Row-reading costs
When the database server needs to examine a row that is not already in memory, it must read that row from disk. The database server does not read only one row; it reads the entire page that contains the row. If the row spans more than one page, it reads all of the pages.
The actual cost of reading a page is variable and hard to predict. The actual cost is a combination of the factors shown in the following table.
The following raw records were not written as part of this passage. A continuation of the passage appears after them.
{"formula": "AlIn5N6", "sg": "P3m1, trigonal", "case": "neutral missing indium atom (site 1 of 5), supercell size: 36 atoms", "xc": "r2SCAN", "mean outward displacement of first-shell atoms from the defect site [Å]": 0.207, "maximum host-atom displacement Δr_max [Å]": 0.213}
{"formula": "(001) CsBSe3 surface", "sg": "P21/c, monoclinic", "case": "6.1 Å thick", "xc": "PBE", "electron affinity [eV]": 2.94}
{"formula": "L21 InAu2Lu", "xc": "r2SCAN", "density of states within about 0.4 eV of the Fermi energy [states/eV per atom]": 0.357}
{"formula": "ilmenite-type MnNiO3", "sg": "R-3", "case": "(0001) surface, 9.1 Å film", "xc": "PET-OMat-S (machine-learned potential)", "remark": "not the ground state", "γ_surf [J m⁻²]": 0.90}
{"formula": "InGaAl2SbAs3", "sg": "Pm", "xc": "PBEsol", "average distance from Sb to its 4 nearest neighbors [Å]": 2.653, "average distance from As to its 4 nearest neighbors [Å]": 2.527}
{"formula": "Ga4TeSe2S", "sg": "P3m1, trigonal", "case": "neutral gallium antisite on the selenium site (site 1 of 2), supercell size: 32 atoms", "xc": "PBE+D3(BJ)", "remark": "doubtful: the moment doesn't fit the electron count, so bands are partly filled on this k-mesh", "net spin magnetisation per cell [μ_B]": 0.778, "largest local magnetic moment (spin contribution) [μ_B]": 0.110}
{"formula": "FeLiP", "sg": "P4/nmm, tetragonal", "case": "phosphorus-site selenium, 1 out of 8", "xc": "PBE", "density of states within about 0.4 eV of the Fermi energy [states/eV per atom]": 0.469}
{"formula": "SnSi3O8", "sg": "Cmmm", "case": "neutral O vacancy (next to 1 O, 2 Si and 1 Sn), 24-atom cell, from the pure elements", "xc": "PBEsol+D3", "remark": "doubtful: it includes the strain energy of another functional's geometry", "formation energy [eV]": 4.11}
{"formula": "W12PS11Se12", "case": "two-dimensional structure", "xc": "PBE", "cell length a [Å]": 11.30, "separation of the outermost nuclei along the surface normal [Å]": 3.250}
{"formula": "(101) Co2SrAs2 surface", "sg": "I4/mmm, tetragonal", "case": "7.5 Å thick", "xc": "PBE", "work function φ [eV]": 3.97}
{"formula": "CdNa6Br8", "sg": "Fm-3m, cubic", "xc": "PBE+D3(BJ)", "remark": "doubtful: it includes the strain energy of another functional's geometry", "formation energy [eV per atom]": -1.64}
{"formula": "(11-20) SiGe surface", "sg": "P3m1, trigonal", "case": "8.0 Å film with H-terminated surfaces", "xc": "r2SCAN+SOC", "calculated energy gap [eV]": 1.44, "experimental value": "Si0.5Ge0.5 (alloy, amorphous): optical gap = 1.45 eV (film, hydrogenated a-Si,Ge:H, about 50 at.% Ge, glow discharge, Tauc plot)"}
{"formula": "AlWTiC", "sg": "P-3m1, trigonal", "xc": "LDA", "density of states within about 0.4 eV of the Fermi energy [states/eV per atom]": 0.370}
{"formula": "SnMg14Li", "sg": "Amm2, orthorhombic", "xc": "PW91", "density of states within about 0.4 eV of the Fermi energy [states/eV per atom]": 0.404}
{"formula": "SnSeS", "sg": "Imma", "case": "(110) surface, 5.4 Å film", "xc": "PBE", "mean NN distance [Å]": 2.545, "distance between the top and bottom atomic planes of the slab [Å]": 3.290, "minimum interatomic distance [Å]": 2.493}
{"formula": "NbTaN2", "sg": "P-3m1, trigonal", "xc": "PET-OMAD-S (machine-learned potential)", "cell volume per atom [A^3/atom]": 10.7}
{"formula": "HfSSe", "sg": "P3m1, trigonal", "case": "two-dimensional structure, 1 monolayer", "xc": "PBE", "IP [eV]": 5.80}
{"formula": "(11-20) AgMg surface", "sg": "R-3m, rhombohedral", "case": "7.5 Å thick", "xc": "LDA", "γ_surf [J m⁻²]": 1.04}
{"formula": "HfLi2F6", "sg": "P-31m, trigonal", "xc": "PET-MAD-S 1.6 (machine-learned potential)", "cell volume per atom [A^3/atom]": 10.9, "experimental value": "volume = 11.06 Å³/atom (293 K, diffraction)"}
{"formula": "ZrHf2Se6", "case": "two-dimensional structure", "xc": "PBEsol", "electron affinity [eV]": 5.10}
{"formula": "(010) GaIn2As2Sb surface", "sg": "Imm2, orthorhombic", "case": "19.6 Å thick", "xc": "PBEsol+D3(BJ)", "IP [eV]": 4.50}
{"formula": "(110) TlMgLi2 surface", "sg": "Fm-3m, cubic", "case": "7.1 Å thick", "xc": "PBEsol", "work function φ [eV]": 3.68}
{"formula": "ThCr2Si2-type BaPd2As2", "sg": "I4/mmm", "case": "(100) surface, 4.5 Å film", "xc": "PBEsol", "work function φ [eV]": 3.46}
{"formula": "(001) Co2GeSi surface", "sg": "P21, monoclinic", "case": "4.5 Å thick", "xc": "PBEsol", "work function φ [eV]": 4.67}
{"formula": "(110) thortveitite-type Y2Si2O7 surface", "case": "16.3 Å thick", "xc": "PBEsol", "remark": "doubtful: it includes the strain energy of another functional's geometry", "γ_surf [J m⁻²]": 1.05}
{"formula": "CoI2", "sg": "P-3m1, trigonal", "case": "two-dimensional structure, 1 monolayer", "xc": "LDA", "net magnetization [μ_B/atom]": 0.50}
{"formula": "(11-20) GaAgSeTe surface", "sg": "P3m1, trigonal", "case": "7.7 Å thick", "xc": "LDA", "remark": "doubtful: the cells may differ in a second way, such as a distortion that only some of them made, so their differences needn't come from the stated change", "IP [eV]": 5.58}
{"formula": "Ge3Sn2SiN8", "sg": "Pm, monoclinic", "xc": "LDA", "reciprocal of the direction-averaged inverse hole effective mass [m_e]": 1.748}
{"formula": "alpha-quartz SiO2", "sg": "P3221", "case": "(0001) surface, 7.4 Å film", "xc": "Vashishta (force field)", "γ_surf [J m⁻²]": 0.35, "experimental value": "SiO2 (quartz, P3121): mean surface energy = 0.78 J/m² (powder)"}
{"formula": "antiperovskite PdFe3N", "xc": "SevenNet-l3i5 (machine-learned potential)", "cell volume per atom [A^3/atom]": 11.5}
{"formula": "Sn6AgCuAu4", "sg": "P3m1, trigonal", "xc": "LAK", "calculated energy gap [eV]": 0.00}
{"formula": "MoWS2Te2", "sg": "P3m1, trigonal", "case": "neutral missing tungsten atom, supercell size: 24 atoms", "xc": "rev-vdW-DF2", "mean outward displacement of first-shell atoms from the defect site [Å]": -0.014, "maximum host-atom displacement Δr_max [Å]": 0.335}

Factor | Effect of Factor |
---|---|
Buffering | If the needed page is in a page buffer already, the cost to read is nearly zero. |
Contention | If two or more applications require access to the disk hardware, I/O requests can be delayed. |
Seek time | The slowest thing that a disk does is to seek; that is, to move the access arm to the track that holds the data. Seek time depends on the speed of the disk and the location of the disk arm when the operation starts. Seek time varies from zero to nearly a second. |
Latency | The transfer cannot start until the beginning of the page rotates under the access arm. This latency, or rotational delay, depends on the speed of the disk and on the position of the disk when the operation starts. Latency can vary from zero to a few milliseconds. |
The time cost of reading a page can vary from microseconds for a page that is already in a buffer, to a few milliseconds when contention is zero and the disk arm is already in position, to hundreds of milliseconds when the page is in contention and the disk arm is over a distant cylinder of the disk.